Misar is a rigidly organised and conformist society, applying its laws, which everyone knows, very strictly. He accepts and goes along with this. Great poverty as well as great privilege is evident in a stratified class system; he is part of the privileged elite. He observes and reports, giving the clear impression of being out of place; what he sees seems to jar but he can do nothing, and even to ask questions is not acceptable. The weirdness of the city was reminiscent of China Mieville’s excellent thriller The City and The City. I felt distinct echoes of Kafka here. At this stage he is a passive entity: when the sister of his university colleague appears in his bed offering her sexual services he accepts and performs; this becomes a regular occurrence and a real relationship – of a kind – develops between them. But all is never what is seems.

Gradually he learns more of the way the state functions; law is enforced by ritual public stranglings, and it transpires that the current appointed executioner is the older sister of his lover. This uneasy and unnerving implication with the forces of death reminded me of Jill Paton Walsh’s weird Knowledge of Angels, as well as Marguerite Yourcenar’s L’Oeuvre au Noir. And there is a strangle kind of licence permitted in the mysterious public gardens, which again are more than they seem. Here is a world where all is fine as long as you abide by the rules, which everyone knows. Shades of Huxley’s Brave New World, rather than Orwell here, I thought. And yet, our hero seems to be committing thoughtcrime, in wanting information about matters he ought not to be concerning himself with: the dangers of curiosity in a totalitarian state.

Misar regards itself as a haven from the rest of the world which is chaos, and is biding its time, unaware that the rest of the planet has just forgotten about it. Danger rears its head when having watched an execution to which he was invited, it’s made clear he’s now regarded as ‘initiated’ – one of them. And there seem to be people in Misar who are aware of the stasis, entropy even, into which the place has fallen, and hope that the outside may be able to do something to break the cycle when he returns home.

His fascination with the executioner leads him to uncover the secret from which he has been warned away, and the inexorable system into which he has been accepted means that he must die…

It’s an unnerving read, a compulsive read and one which makes a number of allegorical interpretations available at different stages. At the moment, I really can’t decide how original or how good it is. And in another 45 years, it will not matter. I have not discovered an English translation of the novel.

China Mieville: The City and the City

May 11, 2015

9780330534192I really enjoyed this novel when I first read it five years ago. It scrambled my brain then, and a re-read hoping to make things a bit clearer produced the same effect, as well as convincing me at the end that it really is brilliant.

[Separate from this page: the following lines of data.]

Surrogate-model predictions

MgWO₄ (010) (P2/c)/BaSe (100) (Fm-3m) junction by ML-predicted r2SCAN+rVV10 → work of separation 0.8 J/m²
Ti (0001) coating on anatase-type TiO₂ (101) by ML-predicted r2SCAN+rVV10 (remark: this method failed a lab check: a work of adhesion's change between two substrates) → work of separation 3.3 J/m²
Pd (111) coating on Al-terminated Ta₂AlC (0001) by ML-predicted r2SCAN+rVV10 (remark: this method has passed no lab check, and failed one on pairs that react) → work of separation 4.9 J/m²
P-3m1 SrMg2As2(10-11) on R-3m RbTbSe2(10-11) by ML-predicted r2SCAN+rVV10 → work of separation 0.7 J/m²
CuI (110) (F-43m)/BaTiF₆ (11-20) (R-3m) junction by ML-predicted r2SCAN+rVV10 → work of separation 0.2 J/m²
Im-3m W(100) on P6/mmm YSi2(10-10) by ML-predicted r2SCAN+rVV10 → work of separation 4.7 J/m²
Ni(111) on MgTiO3(10−14) (ilmenite structure) by ML-predicted r2SCAN+rVV10 (remark: this method failed a lab check: a work of adhesion's change between two substrates) → work of separation 1.3 J/m²
LaZn (100) (Pm-3m)/Pr₂O₃ (100) (Ia-3) junction by ML-predicted r2SCAN+rVV10 (remark: this method failed a lab check: work of separation) → work of separation 1.6 J/m²
Mg (10-10) (P6₃/mmc)/HfB₁₂ (110) (Fm-3m) junction by ML-predicted r2SCAN+rVV10 → work of separation 2.8 J/m²
V₂GaC (0001) (P6₃/mmc)/ZnGa₂S₄ (100) (I-4) junction by ML-predicted r2SCAN+rVV10 (remark: this method failed a lab check: work of separation) → work of separation 2.7 J/m²
P-4m2 HgCdTe2(100) [zincblende (110)] on P-421m BaS3(001) by ML-predicted r2SCAN+rVV10 → work of separation 0.4 J/m²
Ru (10-10) (P6₃/mmc)/GeTe (111) (Fm-3m) junction by ML-predicted r2SCAN+rVV10 (remark: this method failed a lab check: work of separation) → work of separation 2.6 J/m²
Estimated by a model fitted to DFT

Crystal & Theory & Remark & Result \\
\hline
R-3m CaCN2(01-12) covered by Pna2_1 LiB3O5(100) & ML-estimated r2SCAN+rVV10 & - & interface separation energy 1.06 J/m² \\
Pt(001) on TiN(001) (rock salt structure) & ML-estimated r2SCAN+rVV10 & this method has passed no lab check, and failed one on pairs that react & work of interfacial separation per unit area 3.08 J/m² \\
Pm-3m HoTl(111) on Pm-3m Ca3PN(110) & ML-estimated r2SCAN+rVV10 & this method failed a lab check: work of separation & interface separation energy 1.44 J/m² \\
Ni(111) deposited on NaF(110) & ML-estimated r2SCAN+rVV10 & this method failed a lab check: a work of adhesion's change between two substrates & work of interfacial separation per unit area 0.6 J/m² \\
F-43m ZnS(110) on Cc Cu2SnS3(010) & ML-estimated r2SCAN+rVV10 & - & interface separation energy 1.32 J/m² \\
P2_1/m TiS3(001) covered by Pm-3m KZnF3(110) & ML-estimated r2SCAN+rVV10 & - & interface separation energy 0.24 J/m² \\
Pnma Cr3C(010) on P63/mmc Ta2AlC(0001) & ML-estimated r2SCAN+rVV10 & - & interface separation energy 6.25 J/m² \\
I-42m Ag2BaGeS4(100) covered by P6/mmm AlB2(0001) & ML-estimated r2SCAN+rVV10 & this method failed a lab check: work of separation & interface separation energy 1.18 J/m² \\
P4_2/mnm Ti2N(111) covered by P-3m1 NiTe2(0001) & ML-estimated r2SCAN+rVV10 & - & interface separation energy 2.52 J/m² \\
P4mm BaTiO3(100) on Pm-3m CsAu(110) & ML-estimated r2SCAN+rVV10 & - & interface separation energy 0.78 J/m² \\
Immm Na2PtO2(010) covered by P6_3/mmc AuSn(10-11) & ML-estimated r2SCAN+rVV10 & this method failed a lab check: work of separation & interface separation energy 1.04 J/m² \\
P4_2/nmc ZrO2(101) covered by Pm-3m PdCu3(100) & ML-estimated r2SCAN+rVV10 & this method failed a lab check: work of separation & interface separation energy 1.2 J/m² \\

Surrogate-model predictions

1. C2/m Nb6C5(11-1) on P63/mmc Re(0001): ML-predicted r2SCAN+rVV10 ideal work of separation 4.06 J/m2
2. Pnma K$_{2}$SO$_{4}$(100)/Pbcn MgNb$_{2}$O$_{6}$(100): ML-predicted r2SCAN+rVV10 ideal work of separation 1.14 J/m2
3. Fm$\bar{3}$m YSb(100)/Fm$\bar{3}$m MgO(100): ML-predicted r2SCAN+rVV10 (remark: this method failed a lab check: work of separation) ideal work of separation 0.57 J/m2
4. Fm$\bar{3}$m CoSi$_{2}$(110)/Pm$\bar{3}$m LaAlO$_{3}$(110): ML-predicted r2SCAN+rVV10 (remark: this method failed a lab check: work of separation) ideal work of separation 1.81 J/m2
5. I4/mmm NbGa$_{3}$(001)/Pm$\bar{3}$m Sr$_{3}$SnO(100): ML-predicted r2SCAN+rVV10 ideal work of separation 1.65 J/m2
6. I4/mmm MoSi$_{2}$(001)/Pnma CoB(001): ML-predicted r2SCAN+rVV10 ideal work of separation 4.44 J/m2
7. Fm-3m ZrN(100) on Fd-3m YRh2(110): ML-predicted r2SCAN+rVV10 ideal work of separation 2.8 J/m2
8. I$\bar{4}$2d ZnGeAs$_{2}$(110)/P3$_{1}$21 BeF$_{2}$(10$\bar{1}$1): ML-predicted r2SCAN+rVV10 ideal work of separation 0.38 J/m2
9. P-6m2 MoP(10-11) on Fd-3m LaRu2(111): ML-predicted r2SCAN+rVV10 ideal work of separation 2.79 J/m2
10. P6/mmm LaGa2(10-11) on P-3m1 PtTe2(0001): ML-predicted r2SCAN+rVV10 ideal work of separation 1.05 J/m2
11. I4/mmm ZrH$_{2}$(112)/Cmcm LaRh(010): ML-predicted r2SCAN+rVV10 ideal work of separation 1.89 J/m2
12. P6$_{3}$/mmc Ta$_{2}$AlC(0001)/P4/mmm CoPt(001): ML-predicted r2SCAN+rVV10 ideal work of separation 6.05 J/m2
13. P-3m1 Ni2In3(10-10) on I-42d MgSiAs2(110): ML-predicted r2SCAN+rVV10 (remark: this method failed a lab check: work of separation) ideal work of separation 1.96 J/m2
14. Fm$\bar{3}$m Ag(110)/P6$_{3}$mc CdSe(0001)A: ML-predicted r2SCAN+rVV10 (remark: this method failed a lab check: work of separation) ideal work of separation 0.96 J/m2
15. F-43m InSb(110) on R-3m CaCN2(01-12): ML-predicted r2SCAN+rVV10 ideal work of separation 0.3 J/m2
16. Pd(111)/B-ended aluminium diboride-structured ZrB$_{2}$(0001): ML-predicted r2SCAN+rVV10 (remark: this method has passed no lab check, and failed one on pairs that react) ideal work of separation 4.66 J/m2
17. P6$_{3}$mc Ru$_{7}$B$_{3}$(10$\bar{1}$0)/Fm$\bar{3}$m LaTe(100): ML-predicted r2SCAN+rVV10 ideal work of separation 2.75 J/m2
18. P6$_{3}$/mmc Mg(0001)/I4$_{1}$/a SrMoO$_{4}$(001): ML-predicted r2SCAN+rVV10 (remark: this method failed a lab check: work of separation) ideal work of separation 0.59 J/m2
19. Fdd2 Y$_{3}$Ge$_{5}$(010)/Fm$\bar{3}$m LaS(100): ML-predicted r2SCAN+rVV10 ideal work of separation 1.19 J/m2
20. CuZn(110)/Ca-ended orthorhombic perovskite-structured CaTiO$_{3}$(010): ML-predicted r2SCAN+rVV10 (remark: this method failed a lab check: a work of adhesion's change between two substrates) ideal work of separation 0.86 J/m2
21. P4/mmm TiAl(001)/P6$_{3}$mc ZnS(10$\bar{1}$0): ML-predicted r2SCAN+rVV10 (remark: this method failed a lab check: work of separation) ideal work of separation 2.8 J/m2
22. P$\bar{6}$m2 TaN(10$\bar{1}$0)/P6$_{3}$/mmc Re(10$\bar{1}$1): ML-predicted r2SCAN+rVV10 ideal work of separation 3.4 J/m2
23. Pnma NaMgF3(001) on Pnma MoO3(100): ML-predicted r2SCAN+rVV10 ideal work of separation 0.2 J/m2
24. I4/mcm W2B(101) on I4/mmm Hf3Te2(001): ML-predicted r2SCAN+rVV10 ideal work of separation 1.38 J/m2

It’s a detective story/ thriller with a science fiction twist to it, but that doesn’t mean it’s anything like Gibson & Sterling’s The Difference Engine, for example. Mieville sets the story in a city, recognisably East European or Balkans post 1989, but with a difference: it’s two cities in two different countries, but which in some way overlap in places in time and space, occupying the same spaces whilst alongside each other. And if that isn’t clear, then perhaps you’ll understand why I say it scrambled my brain, and perhaps it will be clearer if you read it… or not. Contact via the interstices must not happen, and such breaches are ruthlessly dealt with.

At one level you find political allegories linking to our world and think of Palestine/ Israel, or Croatia/ Serbia perhaps, but only fleetingly. There are also hints that the confusion is the result of some alien presence many centuries ago – reminiscent of the chaos left behind in the Zone in the Strugatsky brothers’ Roadside Picnic, filmed as Stalker. Then I found myself reminded of Ursula LeGuin’s Hainish civilisation seeding planets across the galaxy.

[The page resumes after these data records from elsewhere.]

Surrogate-model predictions

According to ML-HSE, a vacancy of O next to interstitial vanadium (V, which isn't a vacancy) in monoclinic HfO2 (space group P21/c) (remark: shallow levels aren't counted) has a (0/+) charge transition level below the CBM of 1.58 eV.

Estimated by a model fitted to DFT

- 2H-aluminum nitride, complex of Al-site As and Al-site Zr: ML-estimated HSE06 binding energy (positive if they attract) (As_Al(0) + Zr_Al(0) → As_Al–Zr_Al(0)) 1 eV
- 4H-SiC in P63mc, interstitial Cu next to interstitial F: surrogate HSE06 binding energy (positive if they attract) (Cu_i(-1) + F_i(-1) → Cu_i–F_i(-2)) 0.01 eV
- CuAu-I ordered InGaAs2 in P-4m2, complex of Ga-site B and Ga-site Na, ordered alloy: ML-HSE06 binding energy (positive if they attract) (between neutral defects) 0.33 eV
- diamond-cubic germanium, complex of substitutional Zn and a H interstitial: estimated HSE06 binding energy (positive if they attract) (Fermi level at mid-gap) 1.1 eV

Machine-learning estimates, not calculations

Within estimated DFT-HSE06, the V(Sr)–Hf(Sr) complex in antiferrodistortive TiSrO3 is found to have an Eb for Hf(Sr)⁺² + V(Sr)⁰ → (Hf(Sr)–V(Sr))⁺² (energy cost of separating the pair) of 0.22 eV.
Within ML-DFT-HSE06, Cl on C's site next to interstitial N in 4H-SiC in P63mc is found to have an Eb for Cl(C)⁺² + N(i)⁻¹ → (Cl(C)–N(i))⁺¹ (energy cost of separating the pair) of 2.05 eV.
The Ti(Hf)–S(O) complex in o-HfO2 in No. 29 was studied in ML-estimated DFT-HSE06, where its Eb for neutral pair from neutral constituents (energy cost of separating the pair) equals 0.79 eV.
The Si(Ga)–Lu(Ga) complex in GaSb-I was studied in surrogate DFT-HSE06, where its Eb for neutral pair from neutral constituents (energy cost of separating the pair) equals 0.06 eV.
Within ML-DFT-HSE06, the Li(i)–P(Si) complex in diamond cubic Si (remark: shallow levels aren't counted) is found to have a (0/+2) level relative to the valence band maximum of 0.87 eV.
Within ML-DFT-HSE06, the Se(S)–Se(S) complex in 2H-WS2 in No. 194 is found to have an Eb for EF at the CBM (energy cost of separating the pair) of -0.1 eV.
Within ML-DFT-HSE06, Cl on O's site next to Se on O's site in alpha-Al2O3 in R-3c is found to have an Eb for Cl(O)⁺¹ + Se(O)⁰ → (Cl(O)–Se(O))⁺¹ (energy cost of separating the pair) of 0.37 eV.
Within ML-DFT-HSE06, the Co(i)–Ga(Al) complex in 2H-AlN (remark: shallow levels aren't counted) is found to have a (+1/+2) level relative to the valence band maximum of 1.63 eV.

Estimated by a model fitted to DFT

At the ML-predicted r2SCAN level, Ag interstitial in charge state -1 in Si2N2O (orthorhombic) shows an energy barrier for diffusion (excluding formation) of 0.44 eV.
According to ML-predicted HSE06, the 1NN complex of K occupying one Ga site with Fe at a site normally held by Ga in cubic GaP (remark: shallow levels aren't counted) has a transition level above valence band (-2/-3) of 1.64 eV.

A lone detective investigates a murder which is not what it seems, and involves the spaces between; he has a helpful Watson-type female companion in the first half of the story, but then the roles swap when the investigation takes him to the other country and he must play second fiddle to his detective chaperone from the other national crime squad.

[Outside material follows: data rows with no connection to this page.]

Surrogate-model predictions

Compound	Theory	Remark	Result
Ti (0001)/Hf-terminated SrHfO3 (010) (orthorhombic perovskite type) interface	ML-estimated r2SCAN+rVV10	this method failed a lab check: a work of adhesion's change between two substrates	work of interfacial separation per unit area 2.35 J/m²
Fm-3m Pd(100) on P4/nmm PbClF(001)	ML-estimated r2SCAN+rVV10	this method failed a lab check: work of separation	interface separation energy 0.8 J/m²
film of Cu2SnTe3 (010) [Imm2] on ScNiBi (110) [F-43m]	ML-estimated r2SCAN+rVV10	this method failed a lab check: work of separation	interface separation energy 1.8 J/m²
La (001)/OsO2 (101) (rutile type) interface	ML-estimated r2SCAN+rVV10	this method has passed no lab check, and failed one on pairs that react	work of interfacial separation per unit area 4.02 J/m²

Estimated by a model fitted to DFT

Compound & Case & Method & Remark & Result \\
\hline
rutile GeO2 & nearest-neighbor pair of carbon replacing an oxygen atom and boron on the germanium site & ML-HSE06 & shallow levels aren't counted & ε(-1/-2) measured down from the conduction band edge 0.62 eV \\
wurtzite ZnO & B-on-Zn substitution and an extra Zn atom between lattice sites on neighbouring sites & ML-predicted HSE06 & shallow levels aren't counted & depth of the +3/+1 level below the CBM 0.52 eV \\
diamond cubic Si & Al occupying one Si site as a nearest neighbour of the Zn_Si substitutional defect & surrogate HSE06 & shallow levels aren't counted & charge transition level (0/-1) below the conduction band minimum 0.86 eV \\
θ-Al2O3 & Na at a site normally held by Al immediately neighbouring interstitial O & surrogate HSE06 & shallow levels aren't counted & E_C − ε(-2/-4) 2.21 eV \\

It’s fast-paced, but the extra concepts make the plot more complex and add further twists and complications; out hero eventually ends up in breach of the rules, where he discovers that, even in the spaces in-between, things are not what they seem, and his life is changed for ever as a result. Not all the loose ends are tied up – they rarely are in a novel like this – but the sheer originality of the plot and the ideas blow you away. I’ve written about another of his novels, Embassytown, here, and he’s definitely on my watch list.